Public cloud providers offer resources and services to their users without the need to install any on-premise software. The provider manages the required hardware and allows users to utilize the resources they need for their projects. Whether users just need another place to store data or an entire development to develop and distribute applications, a public cloud provides the services clients need over the Internet. Their pay-as-you-use pricing model helps professionals mitigate service costs. Also, because they’re publicly available, the services are easy to deploy and implement.
These are some of the more well-known benefits of public cloud. However, using public cloud services also comes with a bunch of other perks and bonuses that you might not be aware of. To see how the public cloud creates advantages for your enterprise, read on to discover five benefits of public cloud services you might not be aware of.
Lack of maintenance responsibility
Public cloud providers fully maintain the servers and hardware necessary to operate their services. That means the user never has to worry about hardware maintenance on their end. This reduces the operational costs of managing physical hardware, but also eliminates the time spent repairing hardware issues. When compared to a private cloud architecture, where the user installs a server and hardware on their premise, the benefit of this is obvious. By shifting responsibility for server maintenance onto the public cloud provider, your IT staff will see increased efficiency.
More recent technology
When you operate your own hardware, it’s up to you to maintain your infrastructure. Sometimes, that means upgrading your existing hardware to adapt to your needs or replace non-functioning technology. This can be expensive and, depending on the unit, time-consuming to implement. By contrast, public cloud providers take care of upgrading hardware for you. Because they serve multiple users at once, they improve their hardware regularly to provide the fastest and most reliable systems.
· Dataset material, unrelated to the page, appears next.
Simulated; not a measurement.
{"property": "energy of a planar fault", "host": "Cu", "host_structure": "fcc", "fault": "twin lamella three spacings thick on (1 1 1)", "series": ["The twin lamella three spacings thick on (1 1 1) in fcc crystals", "Planar faults in fcc Cu"], "definition": "The energy is the excess over the perfect crystal, for each unit of the fault's area. The energy is the whole inclusion's, with both its faces.", "method": "r²SCAN, with plane waves and PAW, in a periodic cell of 15 atoms with no vacuum, and one fault in its 31 Å. The stacking defines the structure, so none was searched for. The atoms and the cell relaxed along the normal, keeping the threefold symmetry. The plane waves faded out smoothly about a cutoff of 450 eV, with Gaussian smearing of 0.2 eV, and energies are taken to zero width. It was relaxed on 24×24×2 k-points, and its energy is on 44×44×4. The DFT code's search for lower electronic states ran on each final structure, and included magnetic ones. PBEsol, RPBE and LDA repeated it as single points on r²SCAN's structures, at 360, 360 and 360 eV. The structures were scaled by 0.997 for PBEsol, 1.027 for RPBE and 0.984 for LDA, which brings the pure host to that functional's own volume. There is no spin–orbit coupling, and no vibration or temperature. Neighbours are listed out to 3.08 Å, or to 1.22 times the nearest one's distance if that is more.", "known_errors": "Against measured intrinsic faults in eight fcc metals, three of them from compilations, the median error was 7% (11 mJ/m²) in r²SCAN, 9% in PBEsol and 21% in RPBE. Other stackings weren't checked, nor any hcp metal but Co. Cells half as long again moved 14 faults' energies by 1.2 mJ/m² (0.5%) on average, and at most by 9 (2.5%). A metal's expansion is an estimate, corrected by the finer mesh's stress and a guessed stiffness, and can differ by 0.05 Å from its relaxed structure's.", "fault_energy_mJ_per_m2": {"r2SCAN": 48.5, "PBEsol": 44.6, "RPBE": 39.8, "LDA": 47.0}, "agreement": "The methods agree on the sign. They span 8.7, or 19% of their mean size.", "at_the_fault_r2SCAN": {"energy_for_each_cell_of_the_plane_meV": 16.8, "area_of_that_cell_ang2": 5.54, "on_the_coarser_mesh_mJ_per_m2": 51.9, "expansion_along_the_normal_ang": 0.01, "before_relaxing_mJ_per_m2": 48.9, "layers_by_cubic_or_hexagonal_stacking": "cccccchcchccccc", "nearest_inequivalent_atoms": [{"element": "Cu", "height_ang": -5.17, "stacking": "cubic", "neighbours_ang": "9 Cu at 2.528, 3 Cu at 2.532", "bader_charge_e": 0.0}, {"element": "Cu", "height_ang": -3.1, "stacking": "hexagonal", "neighbours_ang": "12 Cu at 2.530", "bader_charge_e": 0.0}, {"element": "Cu", "height_ang": -1.03, "stacking": "cubic", "neighbours_ang": "9 Cu at 2.527, 3 Cu at 2.531", "bader_charge_e": 0.0}]}, "perfect_crystal_r2SCAN": {"space_group": "Fm-3m (225)", "unstrained_cell_to_which_the_indices_refer": {"a_ang": 3.576, "b_ang": 3.576, "c_ang": 3.576, "alpha": 90.0, "beta": 90.0, "gamma": 90.0}, "bulk_modulus_at_fixed_shape_and_sites_GPa": 162, "atoms": [{"element": "Cu", "neighbours_ang": "12 Cu at 2.528", "bader_charge_e": 0.0}]}, "structure_r2SCAN": {"space_group": "P-3m1 (164)", "cell_ang": [[2.528, 0.0, 0.0], [1.264, 2.19, 0.0], [0.0, 0.0, 30.975]], "atoms_ang": ["Cu 0.000 0.000 -0.004", "Cu 2.528 1.460 2.060", "Cu 1.264 0.730 4.125", "Cu 0.000 0.000 6.189", "Cu 2.528 1.460 8.253", "Cu 1.264 0.730 10.316", "Cu 0.000 0.000 12.385", "Cu 1.264 0.730 14.453", "Cu 2.528 1.460 16.514", "Cu 0.000 0.000 18.582", "Cu 2.528 1.460 20.651", "Cu 1.264 0.730 22.714", "Cu 0.000 0.000 24.778", "Cu 2.528 1.460 26.842", "Cu 1.264 0.730 28.907"]}, "run_times": ["r²SCAN relaxation of the perfect crystal, in the DFT code (1 atoms): 12 s on 8 vCPUs (AMD EPYC).", "r²SCAN relaxation of a fault, with single points of it and of the perfect crystal, in the DFT code (15 atoms): 197 s on 16 vCPUs (AMD EPYC).", "PBEsol search for the perfect crystal's volume, in the DFT code (1 atoms): 4 s on 8 vCPUs (AMD EPYC).", "PBEsol single points on r²SCAN's structures, in the DFT code (15 atoms): 77 s on 16 vCPUs (AMD EPYC).", "RPBE search for the perfect crystal's volume, in the DFT code (1 atoms): 6 s on 8 vCPUs (AMD EPYC).", "RPBE single points on r²SCAN's structures, in the DFT code (15 atoms): 84 s on 16 vCPUs (AMD EPYC).", "LDA search for the perfect crystal's volume, in the DFT code (1 atoms): 4 s on 8 vCPUs (AMD EPYC).", "LDA single points on r²SCAN's structures, in the DFT code (15 atoms): 76 s on 16 vCPUs (AMD EPYC)."]}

A public cloud infrastructure operates on a multitenancy foundation, meaning that there are multiple users on a particular server at one time. Though it depends somewhat on the other users on your servers, multitenant public cloud servers are generally more secure than private cloud deployments. Public cloud providers place a large focus on security because they hold other companies’ information and data. Private cloud infrastructures, on the other hand, are maintained and secured privately by an enterprise, so they need to implement effective security strategies.
Frequent penetration testing
Penetration testing (or pen testing) involves testing a computer system, application, or infrastructure for security gaps. A pen test specifically looks for holes in the system that could let malware or hazardous data through. With a private cloud deployment, you need to perform pen tests manually or set up a software to do it automatically. Public cloud providers constantly perform pen tests to ensure their cloud environment is secure for its users.
While public cloud providers promise “five nines” in regards to availability, their servers will go down at some point. When that happens, you may assume that any data or projects stored in their cloud environment will be inaccessible. However, public cloud providers own and operate many interconnected servers and data centers in various locations. This means that one server going down doesn’t affect the ability to perform workflows or access data.